Learning to Detect Slip with Barometric Tactile Sensors and a Temporal Convolutional Neural Network

TL;DR

This paper introduces a learning-based slip detection method using durable, inexpensive barometric tactile sensors and a temporal convolutional neural network, demonstrating high accuracy and robustness in real-world manipulation tasks.

Contribution

It presents the first application of barometric tactile sensors with deep learning for slip detection in robotics, showing effective generalization and robustness.

Findings

High slip detection accuracy achieved

Robustness to slip speed and direction demonstrated

Successful generalization to unseen objects and scenarios

Abstract

The ability to perceive object slip via tactile feedback enables humans to accomplish complex manipulation tasks including maintaining a stable grasp.
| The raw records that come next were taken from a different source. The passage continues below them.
Calculated properties

Q: What does G0W0+BSE give for calcium thioaluminate (CaAl<sub>2</sub>S<sub>4</sub>) (I422) (+1.6% [100] uniaxial strain)?
A: The refractive index at 589 nm with excitons is 2.325.

Q: What does PET-MAD-S 1.6 (machine-learned potential) give for Nb2 Pt1 Zr1 (Ama2) (at 6 gigapascals)?
A: The volume is 17.5 Å³ per atom.

Task: estimate the MACE-MPA-0 (machine-learned potential) result for lutetium scandate (LuScO<sub>3</sub>) (R3c).
Answer: elastic constant C44 86.21 GPa, highest zone-centre vibration of the computed cell 604.4 cm⁻¹, Poisson's ratio (Hill average) 0.282, longitudinal speed of sound in a polycrystal 6.231 km/s, transverse speed of sound in a polycrystal 3.435 km/s and elastic Debye temperature 488.4 K

Task: estimate the DFT (PBEsol) result for Bi1 O6 Sb1 Sr2 (R-3) (at 12 gigapascals).
Answer: hole mass (harmonic mean over directions) 1.127 m_e

Q: What does PET-OMat-S+D3(BJ) (machine-learned potential) give for Ba1 Fe1 O6 Te1 (P312)?
A: The volume is 15.2 Å³ per atom.

Q: What does hybrid DFT (HSE06) give for La3AgN3 (P4/mmm)?
A: The lowest optical phonon at the zone centre (negative if imaginary) is 91.00 cm⁻¹.

Task: estimate the hybrid DFT (HSE06) result for Cr1 Cs2 F6 Rb1 (Fm-3m).
Answer: shear modulus (Hill average) 14.69 GPa, Young's modulus (Hill average) 38.54 GPa, elastic constant C11 68.73 GPa, elastic constant C12 16.71 GPa, elastic constant C44 9.83 GPa and largest spin moment on one atom 2.588 μB

Q: What does MACE-MPA-0 (machine-learned potential) give for B1 Co6 Hf2 (Fm-3m) ((001) biaxial strain, ε = +1.5%)?
A: The volume is 12.2 Å³ per atom.

Task: estimate the PET-OMat-S (machine-learned potential) result for Fe1 Sc2 Si2 (P4/mbm) (remark: without LO-TO splitting).
Answer: highest zone-center phonon 409 cm⁻¹

Task: estimate the DFT (PBEsol) result for Ba1 Cd2 Rb2 Se4 (C2/m).
Answer: elastic Debye temperature 151.6 K

Task: estimate the mTASK result for gallium sesquisulfide (Ga<sub>2</sub>S<sub>3</sub>) (I4<sub>1</sub>md) (+2% [001] uniaxial strain).
Answer: hole mass (harmonic mean over directions) 0.763 m_e

Q: What does DFT (PBEsol) give for Cd1 Li1 Pt1 V1 (F-43m)?
A: The Poisson's ratio (Hill average) is 0.345, the longitudinal speed of sound in a polycrystal is 4.493 km/s, the transverse speed of sound in a polycrystal is 2.183 km/s and the elastic Debye temperature is 298.3 K.

Q: What does HSE06+BSE give for La1 O6 Sr2 Ta1 (R-3) (remark: doubtful)?
A: The binding energy of the lowest direct exciton is 0.795 eV, the energy of the lowest bright exciton is 4.858 eV and the refractive index at 589 nm with excitons is 2.135.

Task: estimate the DFT (r2SCAN) result for F6 Mn1 Rb1 V1 (P312).
Answer: density 3.284 g/cm³, mean distance to the nearest neighbour 2.066 Å, lattice constant a 5.480 Å, lattice constant c 5.938 Å and mean distance from the Rb site to its 6 nearest neighbours 2.801 Å

Task: estimate the DFT (r2SCAN) result for cesium hexafluoroosmate(V) (CsOsF<sub>6</sub>) (R-3m) (-0.5% [1-100] uniaxial strain) (remark: doubtful).
Answer: hole mass (harmonic mean over directions) 8.180 m_e

Task: estimate the TPSS result for Bi3 Se4 (R-3m) ((0001) biaxial strain, ε = -1%).
Answer: density of states within about 0.2 eV of the Fermi level 0.375 states/eV per atom

Task: estimate the PET-OMat-S (machine-learned potential) result for Cd4 O5 Sn1 (R3m) (at 8 gigapascals).
Answer: volume 15.6 Å³ per atom

As measured, unstrained Ca1 Mn2 Sb2 (P-3m1) has an ordered moment of 3.4 μB (for Mn, neutron diffraction).
Task: estimate the DFT (LDA) result for Ca1 Mn2 Sb2 (P-3m1) ((0001) biaxial strain, ε = +2%) (remark: not the ground state).
Answer: density of states within about 0.2 eV of the Fermi level 1.333 states/eV per atom, spin polarisation near the Fermi level -50.32 % and largest spin moment on one atom 3.761 μB

Task: estimate the DFT (PBEsol) result for Cu2 O4 Sn1 Zn1 (P1).
Answer: volume 12.5 Å³ per atom

Task: estimate the DFT (PBEsol) result for Ba2 S6 Sn1 Ti1 (P4mm) ((001) biaxial strain, ε = -2.4%).
Answer: volume 24.7 Å³ per atom

Task: estimate the DFT (LDA) result for In2 Ni1 Yb1 (Cmcm).
Answer: density of states within about 0.2 eV of the Fermi level 0.448 states/eV per atom

Task: estimate the vdW-DF3-opt2 result for Bi3 Mo4 N12 Y1 (C2).
Answer: volume 15.6 Å³ per atom

Task: estimate the vdW-DF-cx result for Br2 I4 Sn3 (P-3m1).
Answer: hole mass (harmonic mean over directions) 2.932 m_e

Q: What does HSE06+D3(BJ) give for C2 N2 O6 S2 (C2/c) (at 1.5 gigapascals) (remark: doubtful)?
A: The electron effective mass is 3.80 electron masses.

Despite the utility of tactile information for many applications, tactile sensors have yet to be widely deployed in industrial robotics settings; part of the challenge lies in identifying slip and other events from the tactile data stream. In this paper, we present a learning-based method to detect slip using barometric tactile sensors. These sensors have many desirable properties including high durability and reliability, and are built from inexpensive, off-the-shelf components. We train a temporal convolution neural network to detect slip, achieving high detection accuracies while displaying robustness to the speed and direction of the slip motion. Further, we test our detector on two manipulation tasks involving a variety of common objects and demonstrate successful generalization to real-world scenarios not seen during training. We argue that barometric tactile sensing technology, combined with data-driven learning, is suitable for many manipulation tasks such as slip compensation.